Amazon released its own AutoML tool called AutoML (or maybe it’s called Autopilot…Amazon is not very good at branding). Anyhow, whatever it’s called, it’s very easy to use. It runs in Amazon’s SageMaker product and its companion UI, SageMaker Studio. SageMaker Studio basically puts the whole workflow for building machine learning models in one place. In “serverless” fashion, it automatically creates whatever security and computing infrastructure you need along the way.
A screenshot of the "AutoML" menu in SageMaker Studio, which leads to a page named "Autopilot".
I like SageMaker Studio a lot. But Amazon’s built-in AutoML is overkill for many projects. It doesn’t cost a ton of money to build and run models, but it creates a lot of explanatory notebooks, data files, and other artifacts every time you use it. That means lots of reads and writes to S3 storage. Those costs can add up quickly when you’re repeatedly building models. You don’t really need those extra notebooks and files unless you have a data science or analytics team that needs to review them. And if you’re refreshing your models with data on an automated schedule, you definitely don’t want to waste resources creating those extra artifacts every time.

Most importantly, though, Amazon’s AutoML creates SageMaker models. To use them to run predictions, you’ll need to use SageMaker. So, that locks you in to using SageMaker and its APIs. Again, I think the SageMaker platform is great. But I like having some flexibility in case something changes in the future. I wanted an alternative to SageMaker AutoML that worked in SageMaker but would also run in other environments, if needed.

An Alternative AutoML

Scikit-learn is a widely-used open-source machine learning library for the Python programming language. In fact, if you select the “Machine Learning 3.0” image for your SageMaker Notebook in SageMaker Studio, scikit-learn is there, out of the box. You have many options available to deploy scikit-learn models to run predictions, including on SageMaker.

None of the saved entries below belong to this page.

compound & symmetry & system & method & result \\
\hline
C54-Si$_2$Ti & - & (001)-plane biaxial strain: -2.4% & MACE-MPA-0 (machine-learned potential) & E$_{strained}$ − E$_{unstrained}$ 14.60 meV per atom; mean in-plane stress (negative in compression) -7.507 GPa \\
In5As2Sb3 & R3m & +1.5% biaxial strain in the (11-20) plane, other dimensions held & r2SCAN & E$_{strained}$ − E$_{unstrained}$ 4.938 meV per atom; mean in-plane stress (negative in compression) 1.589 GPa \\
wurtzite CdSe & - & (11-20)-plane biaxial strain: -0.8% & r2SCAN & E$_{strained}$ − E$_{unstrained}$ 0.924 meV per atom; mean in-plane stress (negative in compression) -0.530 GPa \\
Mg$_2$PbS$_2$Se$_2$Sn & Cm & -2% uniaxial strain parallel to [001] & PET-OMAD-S (machine-learned potential) & E$_{strained}$ − E$_{unstrained}$ 1.589 meV per atom; σ (uniaxial, tension positive) -1.060 GPa \\
Br$_2$HY & P6$_3$/mmc & (0001)-plane biaxial strain: -2.4% & PET-MAD-S 1.6+D3(BJ) (machine-learned potential) & E$_{strained}$ − E$_{unstrained}$ 10.82 meV per atom; mean in-plane stress (negative in compression) -3.393 GPa \\
Ca$_2$Cl$_5$Rb & Immm & [010]–[100] shear strain: +1.2% & r2SCAN & E$_{strained}$ − E$_{unstrained}$ 0.098 meV per atom; shear stress component 0.096 GPa \\
Ga2AlP3 & I-4m2 & +1.5% biaxial strain in the (001) plane, other dimensions held & PBEsol & E$_{strained}$ − E$_{unstrained}$ 5.071 meV per atom; mean in-plane stress (negative in compression) 2.739 GPa \\
Hf$_2$S & P6$_3$/mmc & (10-10)-plane biaxial strain: +2.4% & r2SCAN & E$_{strained}$ − E$_{unstrained}$ 17.91 meV per atom; mean in-plane stress (negative in compression) 5.861 GPa \\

It turns out there’s an AutoML library called auto-sklearn that’s built on top of Scikit-learn. It’s been in development for several years and has produced some impressive published results. However, auto-sklearn is not available in any of Amazon’s SageMaker images. You’ll have to jump through some hoops to get it running in SageMaker studio.

Setting up the SageMaker Notebook Environment

Amazon’s SageMaker Notebooks (which are Jupyter notebooks under the hood) create virtual machines to run Python code. There are a few components that make up a notebook environment, including an “image” and a “kernel”. Generally, you first select the “image” that contains the tools and programming languages you want to use, and then select a “kernel” that contains the libraries and versions that you want to use.
A screenshot of the kernel configuration popup in SageMaker Studio showing the Data Science 3.0 image selected along with the Python 3 kernel.
At the time of writing this, the “Data Science 3.0” image was the most recent Python image, and the one I chose to use. There’s one kernel named “Python 3” available in that image. A screenshot of attempting to import sklearn.datasets from a SageMaker notebook successfully. You can use Scikit-learn without any extra steps because it’s included in Amazon’s Data Science image. However, if you try to import auto-sklearn, you’ll get an error because it’s not included in the image. So you’ll need to install it.

Avoiding auto-sklearn installation errors

Before you can install auto-sklearn, you’ll need to change the version of Python in the Data Science image. After some trial and error, I discovered that auto-sklearn won’t install on Python 3.10 or newer. At least not right this moment. There’s a github issue that tracks this. Someone will probably fix that at some point. A screenshot of running the python command in a SageMaker notebook and observing it reports that it is version 3.10. If you run python —version from your notebook, you’ll see the image includes version Python 3.10. So, before you can install auto-sklearn, you’ll need to switch Python to an earlier version. Fortunately, this isn’t difficult to do.
A screenshot of the icon used to launch a Terminal for the current SageMaker Notebook.
First, after the Data Science 3.0 image is loaded in your notebook, click the terminal icon to launch a shell. Out of the box, the terminal doesn’t give you access to all the tools you’ll need to install additional software and libraries.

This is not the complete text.